Banks urged to lend more to SMEs

(Shenzhen Daily)
Updated: 2007-05-11 15:09

China's banking regulator said Thursday that the nation's big banks urgently needed to change their attitude towards lending to small firms or they risk losing potentially lucrative business to foreign competitors.

Though the big State banks are increasingly seeking to diversify their business, they still tend to prefer to lend to big State-owned enterprises, which generally enjoy implicit guarantees from the government.

Small and medium-sized enterprises (SMEs) are often treated as having little creditworthiness and therefore find it very difficult to get loans from big banks.

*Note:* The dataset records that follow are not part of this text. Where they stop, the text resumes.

[HISS+SOC] SnHgS2 (space group P-3m1): calculated band gap = 0.54 eV
[r2SCAN meta-GGA] scheelite-type CaMoO4, under biaxial strain of +0.5% in the (110) plane: elastic strain energy = 0.292 meV atom⁻¹, average of the two in-plane principal stresses (tension taken as positive) = 0.703 GPa
[DFT (PBEsol)] MnCoIrSn (space group Pmmm): volume per atom = 14.2 A^3/atom
[DFT-LDA] CsGaPH (space group P3m1): enthalpy of formation = -0.43 eV per atom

Simulation summary

crystal, space group, method, atomic volume [Å3/atom], observed
AgCuHgSnS4, I-4, r²SCAN, 23, -
PrRhC₂, "Amm2, No. 38", r²SCAN, 15, -
Ca₄N₂S, "Cmcm, No. 63", r²SCAN, 19, -
AuCu3-type LaPb₃, -, r²SCAN, 30, volume 29.52 Å³/atom (diffraction)
Sr₆CaHf(BO₃)₆, "R-3, No. 148", r²SCAN, 13, -
HgZnS2, Pmn21, r²SCAN, 22, -
BaCo₂(PO₄)₂·H₂O, "C2, No. 5", r2SCAN+U, 12, -
Ba₄Sn₃O₁₀, "I4/mmm, No. 139", r²SCAN, 15, -
SbO(AsO4), P212121, r²SCAN, 14, volume 14.04 Å³/atom (diffraction)
Ba₂MgH₆, "P-3m1, No. 164", r²SCAN, 14, -
IrSbSe4, C2/m, r2SCAN+rVV10, 24, -
AgGa₂AsSe₂, "I-4m2, No. 119", r2SCAN+rVV10, 24, -
AgGa₅S₈, "P-42m, No. 111", r²SCAN, 22, -
CaCoF₅, "C2/c, No. 15", r2SCAN+U, 14, -
NaHSO4·H2O, Cc, r²SCAN, 11, volume 10.83 Å³/atom (diffraction)
Sn₃(PO₄)F₃, "R3, No. 146", r²SCAN, 17, volume 17.34 Å³/atom (diffraction)
CaHfSiO5, C2/c, r²SCAN, 13, -
BaPb₂(CO₃)₂F₂, "R-3m, No. 166", r2SCAN+rVV10, 14, "volume 14.03 Å³/atom (293 K, diffraction)"
CrP₂Se₆, "R3, No. 146", r2SCAN+rVV10, 24, -
Sn3GeTe4, R3m, r2SCAN+rVV10, 31, -
CaZnGeO₄, "Cmcm, No. 63", r²SCAN, 13, -
Cs2Al2O(AsO4)2, P-1, r²SCAN, 18, "volume 17.66 Å³/atom (295 K, diffraction)"
BaSbO(BO3), Pnma, r²SCAN, 15, -
MgAlF5·2H2O, Imma, r²SCAN, 9, volume 9.32 Å³/atom (diffraction)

Simulation summary

With r²SCAN, we obtain for a BeSiTi(10-14) slab [#194] (slab: large) a meta-GGA (r2SCAN) adsorption energy for *Cl of -2.49 eV, a ΔE_OH* (r2SCAN) of -2.35 eV and a r2SCAN adsorption energy of Cl relative to that of OH of -0.14 eV.
Calculations on a Bi6InMg8(0001) slab [#148] with r²SCAN yield a meta-GGA (r2SCAN) adsorption energy for *Cl of -1.24 eV.
Calculations on the (0001) surface of Mg2Ti3Ga2C2 [P-3m1] (slab: large) with r²SCAN yield a meta-GGA (r2SCAN) adsorption energy for *Cl of -1.91 eV, a ΔE_OH* (r2SCAN) of -1.85 eV and a r2SCAN adsorption energy of Cl relative to that of OH of -0.05 eV.
Calculations on a STi(11-20) slab [#187] (slab: large) with r²SCAN yield a meta-GGA (r2SCAN) adsorption energy for *Cl of -2.70 eV, a ΔE_OH* (r2SCAN) of -2.39 eV and a r2SCAN adsorption energy of Cl relative to that of OH of -0.31 eV.
With r²SCAN, we obtain for a Be3Cu2Mg(10-10) slab [#191] (slab: large) a meta-GGA (r2SCAN) adsorption energy for *Cl of -2.36 eV, a ΔE_OH* (r2SCAN) of -2.15 eV and a r2SCAN adsorption energy of Cl relative to that of OH of -0.21 eV.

DFT results

We ran r2SCAN0 on CoSb3 (Im-3) and found that its energy of formation is -0.07 eV per atom. Experimentally, CoSb3 (Im-3) has a formation enthalpy of -16 kcal/mol (single crystal, 298 K).
When hafnium tin carbide MAX phase is calculated with PBE+D3, the isotropic shear modulus is 93.5 GPa, the isotropic Young's modulus is 232 GPa, the isotropic Poisson's ratio is 0.239, the elastic constant C11 is 259 GPa, the elastic constant C12 is 65.1 GPa and the elastic constant C13 is 108 GPa. When Hf2SnC (P63/mmc) is measured, the Young's modulus is 237 GPa (211 MAX phase).
When xenotime terbium(III) phosphate is calculated with RPBE, Reuss's bound, as under hydrostatic pressure, the bulk modulus is 110 GPa.
We ran LAK on triclinic Cu6La4MnS10 (P-1) (on the r2SCAN structure) and found that its computed least direct gap is 1.86 eV.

First-principles data

1. H₂Se(ads) on clean W(110), coverage 0.88 per nm², reacted: split into Se (on W) and 2 × H (on W), 2 Se-H bonds opened: RPBE (remark: the same calculation in r2SCAN+rVV10 missed its lab check; other products may be lower) energy of reactive adsorption from the gas phase, negative for exothermic adsorption -4.30 eV
2. WF₆ on hydroxylated β-phase Ga₂O₃(010), 5.8 terminal and 5.8 bridging OH per nm², coverage 0.73 per nm², reacted: WOF6 (with O from the surface, on Ga): RPBE-D3//r²SCAN+rVV10 (remark: not checked against measurements; other products may be lower) energy of reactive adsorption from the gas phase, negative for exothermic adsorption -1.13 eV
3. AlMe2Cl adsorbed on Ir(111), with a quarter layer of O in fcc hollows (2×2), coverage 0.98 per nm², reacted: split into AlCH3Cl (on Ir and O) and CH3 (on O), 1 Al-C bond opened: rev-vdW-DF2 (remark: not checked against measurements; counts from the monomer, though the vapour can be largely dimers; other products may be lower) energy of reactive adsorption from the gas phase, negative for exothermic adsorption -3.04 eV
4. acetylacetone (enol) adsorbed on Si(100)-(2×1), with one OH and one H on each dimer, and every OH on the same side of the row, coverage 0.85 per nm², reacted: 1 of its O on 1 Si, 1 of its C on 1 Si, inserted into a surface bond, and in the surface 1 Si-Si bond opened: RPBE-D3//r²SCAN+rVV10 (remark: not checked against measurements; other products may be lower) energy of reactive adsorption from the gas phase, negative for exothermic adsorption -0.75 eV
5. Ti(NEtMe)4 adsorbed on α-cristobalite SiO2(101) with 4.9 single silanols per nm², coverage 0.61 per nm², reacted: TiC12H33N4 (with H from the surface, on O): HSE06-D3//r²SCAN+rVV10 (remark: the same calculation in r2SCAN+rVV10 missed its lab check; other products may be lower) energy of reactive adsorption from the gas phase, negative for exothermic adsorption -1.85 eV
6. atomic H adsorbed on Ge(100)-(2×1), with one H on each dimer atom, coverage 0.78 per nm², reacted: H2 (with H from the surface, unbound): HSE06-D3//r²SCAN+rVV10 (remark: not checked against measurements; other products may be lower) energy of reactive adsorption from the gas phase, negative for exothermic adsorption -1.46 eV
7. HF on hydroxylated monoclinic HfO₂(001) with 7.6 bridging OH per nm², coverage 0.95 per nm², reacted: split into F (on Hf) and H (on O), 1 F-H bond opened: r²SCAN+rVV10 (remark: not checked against measurements; other products may be lower) energy of reactive adsorption from the gas phase, negative for exothermic adsorption -1.67 eV
8. otherwise bare AlN(101̄0) slab with adsorbed ClSiMe3, coverage 1.08 per nm², reacted: split into SiC3H9 (on Al and N) and Cl (on Al), 1 Si-Cl bond opened: HSE06-D3//r²SCAN+rVV10 (remark: not checked against measurements; other products may be lower) energy of reactive adsorption from the gas phase, negative for exothermic adsorption -3.26 eV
{"compound": "Fe3Ni2", "space_group": "#139", "experiment": "Fe0.6Ni0.4 (alloy, Fm-3m): saturation moment per atom = 1.82 μB", "method": "r2SCAN", "magnetization M [μ_B/atom]": 1.97}
{"compound": "Cu6TaO8", "space_group": "I422", "method": "r2SCAN", "magnetization M [μ_B/atom]": 0.00}
{"compound": "BaLa2ZnO5", "space_group": "#140", "method": "r2SCAN", "modulus of rigidity (G) [GPa]": 59, "Young's modulus [GPa]": 152}
{"compound": "Ta2NbTe6", "space_group": "#162", "system": "(0001) face", "method": "vdW-DF3-opt2", "γ_surf [J m-2]": 0.21}
{"compound": "ZrGe2O6", "space_group": "P-31m", "method": "HSE06", "calculated band gap Eg [eV]": 5.33}
{"compound": "CuIn3Al8Sb12", "space_group": "#1", "method": "r2SCAN+rVV10", "crystal density [g/cm^3]": 4.81, "formation energy ΔEcp relative to the most competing phases [meV per atom]": 62, "cohesive energy [eV atom⁻¹]": 3.30, "D(EF) [per eV per atom]": 0.34}
{"compound": "CaAsI", "space_group": "#11", "system": "(001) face", "method": "r2SCAN", "workfunction [eV]": 4.56}
{"compound": "CaBe15Se8S8", "space_group": "#42", "method": "r2SCANh", "formation energy [eV atom⁻¹]": -1.10}
{"compound": "Cr3C2", "space_group": "Cmcm", "system": "(011) surface", "method": "r2SCAN", "γ_surf [J m-2]": 1.98}
{"compound": "CaHf4N5", "space_group": "#166", "system": "(10-17) face", "method": "r2SCAN", "workfunction [eV]": 2.27}
{"compound": "chalcopyrite copper gallium telluride", "experiment": "band gap = 1.2 eV (chalcopyrite, 300 K)", "method": "an optimally tuned hybrid with spin-orbit coupling", "calculated band gap Eg [eV]": 1.24}
{"compound": "Sc5Ge4", "space_group": "#62", "system": "(101) face", "method": "r2SCAN", "workfunction [eV]": 4.14}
Computed values

[r2SCAN meta-GGA] Hf3Y3La (Amm2): near-Fermi-level density of states (DOS, window half-width ≈ 0.4 eV) = 1.344 states/eV per atom, alloy formation enthalpy from the I4/mmm parent compounds Y4Hf3 and La4Hf3 = 5.998 meV atom⁻¹
[r²SCAN+SOC] AlTi2N MAX phase, Na_Al, substitution level 1/8: near-Fermi-level density of states (DOS, window half-width ≈ 0.4 eV) = 0.495 states/eV per atom
[r2SCAN meta-GGA] CaY3 (P63/mmc): near-Fermi-level density of states (DOS, window half-width ≈ 0.4 eV) = 1.801 states/eV per atom
[r2SCAN meta-GGA] Ga2ZnRhSc4 (R-3m), neutral Ga_Zn, cell size N_atoms = 32: near-Fermi-level density of states (DOS, window half-width ≈ 0.4 eV) = 0.487 states/eV per atom
[r²SCAN+D3(BJ)-ATM+SOC] Ga2Sr2Ge (C2/m), neutral V_Ge, cell size N_atoms = 30: near-Fermi-level density of states (DOS, window half-width ≈ 0.4 eV) = 0.429 states/eV per atom
[r2SCAN meta-GGA] GdV4Mn3O12 (Im-3), neutral Mn vacancy, 40-atom cell: near-Fermi-level density of states (DOS, window half-width ≈ 0.4 eV) = 0.290 states/eV per atom, spin polarization near the Fermi level = 99.65 %, total magnetization of the cell = 47 μ_B, highest spin magnetic moment among all atomic sites = 6.789 μ_B
[DFT (PBEsol)] post-perovskite RhCaO3: near-Fermi-level density of states (DOS, window half-width ≈ 0.4 eV) = 0.479 states/eV per atom, spin polarization near the Fermi level = -20.44 %, highest spin magnetic moment among all atomic sites = 0.545 μ_B
[r2SCAN meta-GGA] NbWMo2 (Fm-3m), neutral Mo-on-W antisite, 32-atom cell: near-Fermi-level density of states (DOS, window half-width ≈ 0.4 eV) = 0.468 states/eV per atom
[optB88-vdW] ordered Zr0.5Ti0.5Se2 (P2/m): near-Fermi-level density of states (DOS, window half-width ≈ 0.4 eV) = 0.292 states/eV per atom
[BEEF-vdW] Ta2Si (I4/mcm), Zn_Si, substitution level 1/8: near-Fermi-level density of states (DOS, window half-width ≈ 0.4 eV) = 0.595 states/eV per atom
[r²SCAN-L] Zr6AuSn (Pm-3), In substituting for Sn, 1 in 4: near-Fermi-level density of states (DOS, window half-width ≈ 0.4 eV) = 0.891 states/eV per atom
[HSEsol] AlRh3La2 (R-3m): near-Fermi-level density of states (DOS, window half-width ≈ 0.4 eV) = 0.308 states/eV per atom
[r²SCAN+SOC] SrRuRhP2 (I-4m2): near-Fermi-level density of states (DOS, window half-width ≈ 0.4 eV) = 0.317 states/eV per atom
[AM05] Ga2Sr3As4 (C2/m), Cd_Ga, substitution level 1/6: near-Fermi-level density of states (DOS, window half-width ≈ 0.4 eV) = 0.247 states/eV per atom
[r²SCAN+rVV10] YSi2 (P6/mmm): near-Fermi-level density of states (DOS, window half-width ≈ 0.4 eV) = 0.508 states/eV per atom
[SOGGA] Ta2VFe3 (R-3m): near-Fermi-level density of states (DOS, window half-width ≈ 0.4 eV) = 1.221 states/eV per atom, spin polarization near the Fermi level = -13.26 %, highest spin magnetic moment among all atomic sites = 1.315 μ_B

* amorphous Al2O3 with 7.2 OH per nm²: r2SCAN+rVV10 (remark: one small patch, and a learned potential made the glass; the surface is metastable, as it has a lower form; a thin slab's edges, which may be those of its other face) vacuum-aligned VBM energy -6.72 eV, conduction-band minimum (CBM) referenced to vacuum -2.13 eV
* gas-phase addition MoO2(acac)2 + HCl → MoO(acac)2(OH)Cl, acac: acetylacetonate: transition-state theory with Eckart tunneling on ωB97M-V//ωB97X-D3(BJ) (remark: not checked against measurements; part of the path wasn't followed, so the barrier may be higher; may be far slower at low pressure) log10(k∞/cm³ molecule⁻¹ s⁻¹) at 100 °C -24.9, log10(k∞/cm³ molecule⁻¹ s⁻¹) at 200 °C -22.6, log10(k∞/cm³ molecule⁻¹ s⁻¹) at 300 °C -21.1, log10(k∞/cm³ molecule⁻¹ s⁻¹) at 400 °C -20.1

Simulation summary

Within LDA, a 2D sheet of monoclinic SnSSe [C2/m] (2L) is found to have a VBM depth below vacuum of 6.31 eV.
the rhombohedral ZrNbBSi (11-20) surface [R3m] (5.1-Å-thick slab) was studied in PBE, where its workfunction equals 3.92 eV.
Within PET-OMat-S (machine-learned potential), orthorhombic Fe3Co [Immm] is found to have a formation enthalpy of -0.04 eV atom⁻¹.
In the lab, MgZnO2 (alloy, P63mc) shows a band gap of 4.5 eV (film). Within HSE06@PBE, the (11-20) surface of MgZnO2 [P-6m2] (7.0 Å film) is found to have a calculated energy band gap of 3.00 eV.
Within revPBE, a neutral Ni interstitial in 1T-NiTe2 [P-3m1] (27-atom cell, Ni-rich) (remark: doubtful: it includes the strain energy of another functional's geometry) is found to have an energy of formation of 0.63 eV.
As measured, HgTe (F-43m) has an electron affinity of 5.5 eV. the cubic mercury telluride (110) surface [F-43m] (6.9-Å-thick slab) was studied in PBEsol, where its electron affinity χ equals 4.11 eV.
cubic Ti4Co3IrSb4 [P-43m] was studied in PBEsol, where its V/N equals 17.1 Å^3/atom.
As substituting for Te in BiSbSe2Te [R3m] (1 in 7) was studied in r²SCAN+D3(BJ), where its unit-cell edge length a equals 4.143 Å, its c-axis lattice parameter equals 29.66 Å, its avg. dopant–NN distance (3 neighbors) equals 2.718 Å and its per-atom volume change ΔV/V_0 equals -1.601 %.
monoclinic VMoCo3Ni [C2] was studied in PET-OMat-S (machine-learned potential), where its V/N equals 11.8 Å^3/atom.
Within revPBE+D3(BJ), the (100) surface of Mg3H2Cl4 [I4/mmm] (7.3 Å film) is found to have a VBM depth below vacuum of 7.63 eV.
Within PBE, a neutral Mn vacancy in MnSO4 [Cmcm] (36-atom cell, from the pure elements) is found to have an energy of formation of 2.62 eV.
A (110)-cut slab of TiSnS4 (ca. 8 Å thick, in the ordered crystal's own setting) was studied in r²SCAN, where its electron affinity χ equals 5.46 eV.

First-principles data

compound  symmetry  functional  lowest zone-center optical phonon frequency (negative if imaginary) [cm-1]
TaWS3Se  P3m1  r²SCAN+D3(BJ)  21.92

Within BEEF-vdW, rhombohedral VMn₃Ag₃S₈ [No. 166] (+1.5% biaxial strain parallel to (0001)) is found to have a net moment of 0.86 μB per atom.
Within HSE06 hybrid DFT, trigonal Rh₂SrBa₃O₈ [No. 164] is found to have a net moment of 0.14 μB per atom.
cubic FeMn₂Si [No. 216] was studied in HSE06 hybrid DFT (remark: doubtful), where its net moment equals 0.50 μB per atom.
monoclinic Co₁₀WCr [No. 8] was studied in WC (remark: doubtful), where its net moment equals 0.79 μB per atom.
MnFe3PtNi3 [P-4m2] was studied in TASK, where its net moment equals 0.04 μB per atom.
MoTlOCl4 [C2] (+3% uniaxial strain along [001]) was studied in r²SCAN+rVV10, where its net moment equals 0.14 μB per atom.
Within DFT-LDA, FeNiSi [P63/mmc] is found to have a net moment of 0.41 μB per atom.
RbFeO6I [P312] was studied in DFT (PBEsol), where its net moment equals 0.22 μB per atom.
KMnBiCl6 [P312] was studied in DFT (PBEsol), where its net moment equals 0.56 μB per atom.
Within r2SCAN meta-GGA, orthorhombic Cu₂Ni₂Co [No. 44] (at the lattice parameters of RuNi₂Cu₂) is found to have a net moment of 0.60 μB per atom.
Within BEEF-vdW, triclinic Cd₂NiC₁₀N₄O₈H₁₄Cl₄ [No. 2] is found to have a net moment of 0.05 μB per atom.
rhombohedral CrAgTe₂ [No. 166] was studied in DFT (PBEsol), where its net moment equals 0.75 μB per atom.
tetragonal GaFeO₄ [No. 109] (+1.6% biaxial strain parallel to (001)) was studied in OFR2, where its net moment equals 0.00 μB per atom.
Within DFT (PBEsol), orthorhombic NiRh₂Cs₂S₄ [No. 63] is found to have a net moment of 0.03 μB per atom.
orthorhombic FeMnGe [No. 59] (+1.6% biaxial strain parallel to (001)) was studied in HSE06 hybrid DFT, where its net moment equals 1.98 μB per atom.
hexagonal Ir₃PuB₂ [No. 191] (+0.8% biaxial strain parallel to (0001)) was studied in r2SCAN meta-GGA, where its net moment equals 0.88 μB per atom.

Calculated properties

monoclinic Cr2NbSe8Ta in Pm by DFT-LDA (remark: doubtful: it includes the strain energy of another functional's geometry) → energy of mixing from CrTaSe4 and CrNbSe4 in the Pmn21 structure -0.319 meV/atom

That needs to change, said Wang Zhaoxing, assistant chairman of the China Banking Regulatory Commission, especially now that foreign banks have full access to the domestic market, including lending to high-quality small firms, which will probably become a key battleground in the future, he said.

"Big banks should not continue with their outdated mindset, old systems and practices in
offering this complicated and challenging financial service. They must update their
mechanisms," Wang was quoted as saying in a statement published on the agency's Website.

By the end of 2006, China's big five banks - the big four State banks plus Bank of
Communications Co - had offered an outstanding 1.79 trillion yuan (US$233 billion) in
loans to 684,300 small firms, 9.87 percent more than a year ago.

Of those loans, about 26 percent, or 472 billion yuan, turned sour, down 11.9 billion yuan or 3.33 percentage points from 2005.

Wang said his office would make more flexible regulations governing the classification of loans, capital adequacy ratios and bad loan provisions, to help banks lend more to small enterprises while adequately controlling risks.